Deloitte: US shale production boosts midstream growth

US production from unconventional oil and gas production is driving demand for midstream infrastructure, and more consolidation of midstream companies is likely, the Deloitte Center for Energy Solutions said in a report released Nov. 19 at the 2013 Deloitte Oil & Gas Conference in Houston.

US production from unconventional oil and gas production is driving demand for midstream infrastructure, and more consolidation of midstream companies is likely, the Deloitte Center for Energy Solutions said in a report released Nov. 19 at the 2013 Deloitte Oil & Gas Conference in Houston.

Growing midstream infrastructure needs could require more than $200 billion in additional investment by 2035, Deloitte said.

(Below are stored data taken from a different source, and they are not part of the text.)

a-Al-Si-O-N (cation ratio Al:Si = 95:5, N/(N+O) = 0.5)
functional: ML-r2SCAN+rVV10
remark: a learned potential made the glass
elastic modulus: 202 GPa

Re solute in Pd at 650 K
functional: ML-DFT (r2SCAN)
Gibbs energy of GB segregation: -0.17 eV

BeMg3S4 (space group P-43m, no. 215)
functional: ML-r2SCAN+rVV10
estimated bandgap: 4.00 eV

amorphous B0.8La0.2O1.5 deposited on 4H-SiC
functional: ML-r2SCAN with hybrid band edges
remark: a learned potential made the glass; this method failed a lab check
CBO (B0.8La0.2O1.5 − 4H-SiC): 2.61 eV

Hf (10-10) [P6_3/mmc] on a NdPdBi (110) [F-43m] substrate
functional: ML-r2SCAN+rVV10
remark: this method failed a lab check
work of separation: 2.55 J m⁻²

Sc6TiW5 (space group Immm, no. 71)
functional: ML-DFT (r2SCAN)
formation energy: 0.18 eV atom⁻¹

a-In–Ge–Se (18 at.% In, 40 at.% Ge and 42 at.% Se)
functional: ML-DFT (r2SCAN)
remark: a learned potential made the glass
εs: 25.6

In0.5Ga0.5P/InP on GaAs(110)
functional: ML-HSE06 with spin–orbit coupling
remark: this method failed a lab check
CBO (InP − In0.5Ga0.5P): -0.29 eV

BiRu2O5 (space group Pnma)
functional: ML-r2SCAN+rVV10
G: 67 GPa

GdP5 (space group P2_1/m, no. 11)
functional: ML-r2SCAN+rVV10
lattice contribution to the thermal conductivity at 300 K (directional average, single isotope per element, r2SCAN + BTE): 7.5 W m-1 K-1

BaCaPt6 (space group P4/mmm, no. 123)
functional: ML-hybrid DFT (HSE06)
estimated bandgap: 0.00 eV

Cu (100)/monolayer HfSe2 contact
functional: ML-r2SCAN+rVV10
unrelaxed interfacial cleavage energy: 0.94 J m⁻²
crystal & symmetry & case & theory & remark & result \\
\hline
Bi2GeTe4 & R-3m & - & ML-r2SCAN+rVV10 & - & average lattice thermal conductivity κ_L at 300 K without isotope scattering (Boltzmann transport equation, r2SCAN) 1.19 W/m-K \\
AsNa12Rb2Se9 & C2 & temperature: 300 & ML-r²SCAN & - & average lattice thermal conductivity κ_L at 300 K without isotope scattering (Boltzmann transport equation, r2SCAN) 0.55 W/m-K \\
BiGeIn & I41md & - & ML-r2SCAN+rVV10, from the Fermi surface & - & direction-averaged plasma frequency 1.44 eV \\
VNi2/diamond(001) & - & - & ML-r2SCAN with HSE06 band edges & this method failed a lab check & Schottky barrier height for electrons 4.07 eV \\
V3B2 on CdTe(001) & - & - & ML-r²SCAN & - & interface energy E_int 1.75 J/m^2 \\
Rh2Si/ZnO(0001) & - & - & ML-r2SCAN with HSE06 band edges & this method failed a lab check & Schottky barrier height for electrons -0.45 eV \\
(001)-oriented AlMgScSe4 surface & P2/m & - & ML-r2SCAN+rVV10 & - & surface energy γ 0.24 J/m^2 \\
CdGaPSe & R3m & vacancy-mediated cadmium self-diffusion, ion charge: 2, path: the easiest & ML-HSE06 on a learned potential's paths & - & migration barrier 0.78 eV \\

Learned estimates of DFT results (not first-principles results):

Ba4Hf3O10 (I4/mmm) | ML-G0W0 with spin-orbit coupling | estimated band gap 5.75 eV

Compound, Functional, Energy per unit area to separate the interface into unrelaxed slabs [J/m²]
single-layer InSe in contact with IrTe2, ML-r2SCAN+rVV10, 0.28
single-layer MoSSe (S side down) in contact with Tl(10-10), ML-r2SCAN+rVV10, 0.47
monolayer MoSSe (Se side down) on Cu3Au(111), ML-r2SCAN+rVV10, 0.75
single-layer arsenene in contact with IrO2(110), ML-r2SCAN+rVV10, 2.10
monolayer HfSe2 on Ru(11-20), ML-r2SCAN+rVV10, 2.11
single-layer WSi2N4 in contact with IrO2(110), ML-r2SCAN+rVV10, 0.55
monolayer WSSe (S side down) on Cu(110), ML-r2SCAN+rVV10, 1.00
single-layer BiOCl in contact with Rh(110), ML-r2SCAN+rVV10, 0.87
single-layer ZrNCl in contact with Os(0001), ML-r2SCAN+rVV10, 0.36
single-layer PtS2 in contact with VN(100), ML-r2SCAN+rVV10, 0.95
single-layer BiOCl in contact with NiAl(110), ML-r2SCAN+rVV10, 0.25
single-layer SnS2 in contact with Rh(111), ML-r2SCAN+rVV10, 3.16
single-layer HfSe2 in contact with In(101), ML-r2SCAN+rVV10, 0.48
single-layer SnS2 in contact with Sn(100), ML-r2SCAN+rVV10, 0.45
monolayer PdSe2 on TaC(100), ML-r2SCAN+rVV10, 1.49
single-layer MoS2 in contact with VN(100), ML-r2SCAN+rVV10, 0.68
monolayer phosphorene on P(10-10), ML-r2SCAN+rVV10, 0.43
single-layer SnSe2 in contact with Zn(10-10), ML-r2SCAN+rVV10, 0.64
monolayer ZrSe2 on Sb(0001), ML-r2SCAN+rVV10, 0.27
monolayer HfSe2 on Al(111), ML-r2SCAN+rVV10, 0.49
single-layer BiOBr in contact with CoSi2(111), ML-r2SCAN+rVV10, 0.28
monolayer SnS on RuAl(110), ML-r2SCAN+rVV10, 2.47
single-layer α-In2Se3 (octahedral In down) in contact with Al(100), ML-r2SCAN+rVV10, 4.03
single-layer ZrSe2 in contact with TiC(100), ML-r2SCAN+rVV10, 0.54
single-layer SnSe2 in contact with Al(110), ML-r2SCAN+rVV10, 5.99
single-layer GaS in contact with NiSi2(111), ML-r2SCAN+rVV10, 0.30
single-layer PdSe2 in contact with CoSi2(110), ML-r2SCAN+rVV10, 2.53
single-layer GeS in contact with In(101), ML-r2SCAN+rVV10, 0.49
monolayer GaS on As(0001), ML-r2SCAN+rVV10, 0.22
monolayer phosphorene on TaS2, ML-r2SCAN+rVV10, 0.33
single-layer MoSSe (Se side down) in contact with IrO2(110), ML-r2SCAN+rVV10, 0.49
single-layer ZrS3 in contact with RuAl(110), ML-r2SCAN+rVV10, 3.34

Compound	Space group	Theory	Strongest infrared line [cm-1]
monoclinic Fe3Cd2ScO8	C2/c	ML-r²SCAN+U and HSE06	339
rhombohedral Cu2Ni2NbSc	R3m	ML-r2SCAN	263
orthorhombic AgScSrSe2S	Cmcm	ML-r²SCAN+rVV10 and r²SCAN	150
monoclinic LaBa2O3Br	P2_1/m	ML-r²SCAN+U and HSE06	234
monoclinic BeZnSiO4	Pm	ML-r2SCAN	869
C10H8AgCuN5O8	P-1	ML-r²SCAN+rVV10 and r²SCAN	2435
triclinic Ni3Ti3HfAs3O17	P1	ML-r²SCAN+U and HSE06	502
monoclinic RuNd2LiO6	P2_1/c	ML-r²SCAN and HSE06	411
triclinic Sr6Ra2Te2Se2S5	P-1	ML-r²SCAN+rVV10 and r²SCAN	194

The use of hydraulic fracturing and horizontal drilling pushed US production in 2012 to its highest level in 16 years. Consequently, producers need more pipelines, gathering systems, and processing plants.

During 2006-12, midstream companies invested almost twice the amount as they did during 1992-2006, Deloitte said in a report entitled “The rise of the midstream: Shale reinvigorates midstream growth.” Yet despite this rise, producers in the Bakken formation of North Dakota and the South Texas Eagle Ford liquids play still need more midstream services.

The US Energy Information Administration estimates 35% of the Bakken natural gas production was flared or otherwise not marketed because of the insufficiency in the infrastructure required to store or transport it.

In the Eagle Ford, rail shipments are increasing for lack of enough pipelines to handle production volumes, much of which is now being moved by rail and truck.

Midstream companies growing

The largest US midstream company, Kinder Morgan, has an enterprise value of $110 billion, making it the third-largest energy company in North America, Deloitte said.

“The rise of the midstream sector is illustrated by the increase in its company valuations. Nearly 25 midstream companies have an enterprise value in excess of $5 billion, up from seven companies in 2006,” said John England, vice-chairman and oil and gas leader for Deloitte LLP.

Shale plays are expected to keep the midstream demand momentum going over the next 10-20 years, Deloitte said.

Midstream companies depend heavily on external capital, Deloitte said. Since 2008, more than 95% of the midstream’s capital expenditures and acquisitions have been financed through equity and debt.

Master limited partnerships plays a financial role for midstream companies.

“The MLP remains the bedrock of the midstream sector’s capital structure, with 14 deals raising $4.9 billion through [initial public offerings] in 2012, the largest number of deals and the biggest proceeds in 3 years. That could change, though, if interest rates rise significantly,” the report said.